Question

A marble of mass x and diameter 2r is gently released a tall cylinder containing honey. If the marble displaces mass y( < x) of the liquid, then the terminal velocity is proportional to
A. $$x+y$$
B. $x-y$
C. ${\displaystyle \frac{x+y}{r}}$
D. ${\displaystyle \frac{x-y}{r}}$

Answer 1

Hint: The formula for terminal velocity for a solid sphere is given as:
$$v={\displaystyle \frac{2}{9}}.{\displaystyle \frac{({\rho }_S-{\rho }_L)g{r}^2}{\mu }}$$
Where,
$\mu$- Viscosity of liquid
${\rho }_S$- Density of Solid sphere
${\rho }_L$- Density of Liquid
$r$- Radius of solid sphere
To calculate the terminal velocity, only one quantity is unknown which is the density of liquid. This can be calculated by using the given mass of displaced liquid.

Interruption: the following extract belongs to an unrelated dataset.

[-0.019, 9.109, 11.42], [-0.005, 3.653, 11.44], [-3.154, 9.047, 11.448], [-1.572, 6.388, 12.768], [3.238, 3.575, 12.875], [0.205, 6.045, 12.948], [-2.146, 4.674, 12.936], [-3.342, 6.745, 12.981], [-0.957, 8.068, 12.994], [2.544, 1.883, 13.003], [-0.901, 2.582, 12.983], [1.405, 3.946, 13.096], [0.805, 7.743, 13.191], [0.834, 2.274, 13.389], [-1.575, 3.643, 14.2], [0.764, 5.059, 14.25], [-1.548, 9.053, 14.314], [-3.916, 7.696, 14.32], [3.514, 3.402, 14.546], [-1.618, 6.217, 15.513], [2.06, 3.083, 15.765], [-0.288, 1.664, 15.772], [0.697, 7.655, 15.823], [2.368, 4.692, 16.737], [0.219, 3.352, 16.584], [-3.365, 6.632, 15.676], [-1.11, 7.99, 15.863], [0.569, 5.108, 17.124], [-1.732, 3.681, 17.04], [-0.367, 9.985, 17.05], [-2.654, 8.513, 16.924], [0.249, 0.808, 17.363], [2.534, 2.104, 17.295], [-1.236, 5.49, 17.177], [1.198, 6.906, 17.412], [2.976, 3.943, 18.408], [0.684, 2.489, 18.311], [-2.726, 5.918, 18.315], [-0.447, 7.422, 18.407], [-2.341, 7.748, 18.72], [-0.056, 9.244, 18.794], [1.314, 4.12, 19.342], [-1.072, 2.875, 18.904], [-3.951, 8.11, 19.554], [-1.695, 9.62, 19.771], [-0.686, 4.538, 19.785], [1.64, 5.986, 19.836]]}}], "notes_on_the_results": {"notes": ["at electron barriers under 0.21 eV the Fermi level is inside r²SCAN's own conduction band, whose electrons may hold the barrier up", "the search could add or remove atoms at the chemical potentials given, as if from a reservoir, and the interface energy includes what that gained; had the two crystals been their only source, with pure elements left over or the alloy's proportions shifted, the same cells would give 0.81 J/m², or less if those elements reacted in turn", "in cell 3 the thin contact has sheared, changed its structure or lost its order, as most atoms in its middle have left its crystal's sites, and the interface energy includes what that gained"]}, "run_times": ["structure search with the learned potential PET-MAD, 8 runs (94 to 218 atoms): 597 to 1,203 s each on 16 vCPUs (AMD EPYC, Intel Xeon).", "r²SCAN relaxation in our DFT code, 4 runs (180 to 218 atoms): 265 to 679 s each on 16 vCPUs (AMD EPYC, Intel Xeon).", "r²SCAN single point in our DFT code (216 atoms): 1,488 s on 16 vCPUs (AMD EPYC).", "r²SCAN single point in our DFT code, 3 runs (180 to 218 atoms): 142 to 296 s each on 16 vCPUs (AMD EPYC)."]}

{"material": "amorphous Sm₀.₆Ti₀.₄O₁.₇ on GaN", "family": "amorphous insulators on GaN and silicon carbide", "design": {"channel": "GaN", "host": "Sm", "guest": "Ti", "share": 0.4, "nitrogen": 0}, "what": "one periodic stack of amorphous Sm₀.₆Ti₀.₄O₁.₇ and GaN(0001), with two interfaces", "formula": "Ga120Sm24Ti16H18N120O77", "method": "Quenched from the melt with the learned potential PET-MAD, and partly relaxed in r²SCAN (our DFT code) with the channel's inner planes held. The barriers use this stack's line-up, HSE06 edges for the channel, and dielectric-dependent PBE0 edges for the vibrating glass. The channel is two mirrored halves, whose backs are capped with hydrogen and face each other across a gap.", "check_against_measurements": {"summary": "Barriers for holes were compared with 18 photoemission values from three groups, mostly of simple oxides on GaN. A change of insulator within one group's values was 0.63 eV off, against 1.03 eV for predicting no change, but among the metal oxides alone it was hardly better than predicting no change. Barriers for electrons failed the same check (1.6 eV off, no better than no change), and oxynitrides, the interface's own dipole and the other properties are unchecked.", "properties": {"barrier for holes": {"bar": "missed, with an error in a change of 0.63 eV, where 0.5 was allowed and predicting no change gives 1.03", "least_change_taken_as_resolved": "0.65 eV"}}, "failed": {"barrier for electrons": "an error in a change of 1.63 eV, against a bar of 0.50 and 1.60 for predicting no change"}}, "known_limit": "Against 12 measured cases on GaN and SiC, ten of this method's conduction edges were within about 0.8 eV, as often high as low. MgO's was about 3 eV too low, and that of an oxide of Al and Ti 1.5 eV too high. So a change in the barrier for electrons between insulators was no better than predicting none. Where our DFT code holds a lanthanide's 4f shell in the core, it uses pslibrary's PAW files with an added f projector. That projector was set by agreement with VASP, so a repeat in VASP isn't wholly independent.", "caveats": ["The learned potential treated Sm as Y. DFT has Sm with its 4f shell in the core, so the edges leave out any 4f levels.", "By our own rule, a cell is partly crystallised if its cations' strongest Bragg peak is over half a perfect crystal's. Glassy ones have 0.15 to 0.4 of it, and some lie between.", "The hybrid's gaps of these glasses can miss those of real films by about 2 eV either way. Silica's is 9.9 eV against a measured 8.9 (Afanas'ev and Stesmans, 2000), and MgO's barriers on GaN are 2.3 eV for holes and 0.1 for electrons, against a measured 1.2 and 2.8 (Supardan and colleagues, 2019)."], "quench_ps": 13.8, "partly_crystallised": false, "strongest_bragg_peak_of_the_cations": 0.257, "barriers_ev": {"electrons": 1.351, "holes": 0.783},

Complete step by step answer:
Formula to be used for the problem is given as:
$$v={\displaystyle \frac{2}{9}}.{\displaystyle \frac{({\rho }_S-{\rho }_L)g{r}^2}{\mu }}$$
All the parameters are given in the question except for the densities of solid and liquid.
For the density of solid sphere, mass and radius is given i.e.
$${\rho }_S={\displaystyle \frac{mass}{volume}}={\displaystyle \frac{x}{{\displaystyle \frac{4}{3}}\pi r^3}}$$
For the density of liquid, the mass of displaced liquid is given. Since this liquid is being displaced the solid sphere in a long cylinder so the volume of liquid displaced will be equal to the solid sphere. So,
$$\begin{gathered} V_L=V_S\Rightarrow V_L={\displaystyle \frac{4}{3}}\pi r^3 \\ {\rho }_L={\displaystyle \frac{mass}{volume}}={\displaystyle \frac{y}{{\displaystyle \frac{4}{3}}\pi r^3}} \end{gathered}$$
Therefore, substituting the expression of density of solid sphere and liquid in the terminal velocity expression, we have,
$$\begin{gathered} v={\displaystyle \frac{2}{9}}.{\displaystyle \frac{({\rho }_S-{\rho }_L)g{r}^2}{\mu }}={\displaystyle \frac{2}{9}}.{\displaystyle \frac{({\displaystyle \frac{x}{{\displaystyle \frac{4}{3}}\pi r^3}}-{\displaystyle \frac{y}{{\displaystyle \frac{4}{3}}\pi r^3}})g{r}^2}{\mu }} \\ \Rightarrow v={\displaystyle \frac{2}{9}}.{\displaystyle \frac{(x-y)g}{({\displaystyle \frac{4}{3}}\pi r)\mu }}\Rightarrow v={\displaystyle \frac{1}{6}}.{\displaystyle \frac{(x-y)g}{(r)\pi \mu }} \\ \Rightarrow v\propto {\displaystyle \frac{(x-y)}{r}} \end{gathered}$$
The terminal velocity is therefore proportional to ${\displaystyle \frac{(x-y)}{r}}$

So, the correct answer is “Option d”.

Additional Information:
The terminal velocity is the maximum constant velocity which can be attained by the object falling in a fluid. As the object falls the drag force exerted by the fluid increases until it becomes equal to the weight of the object. Hence the net force is zero which means zero acceleration therefore, constant velocity. In reality, the object approaches the terminal velocity asymptotically.

Note:
The formula used for the terminal formula in the problem is only for spherical objects falling in a liquid. This formula is derived from Stokes’ Law. Stokes worked mainly on spheres moving in viscous fluids and came up with the formula $F_d=6\pi \mu Rv$.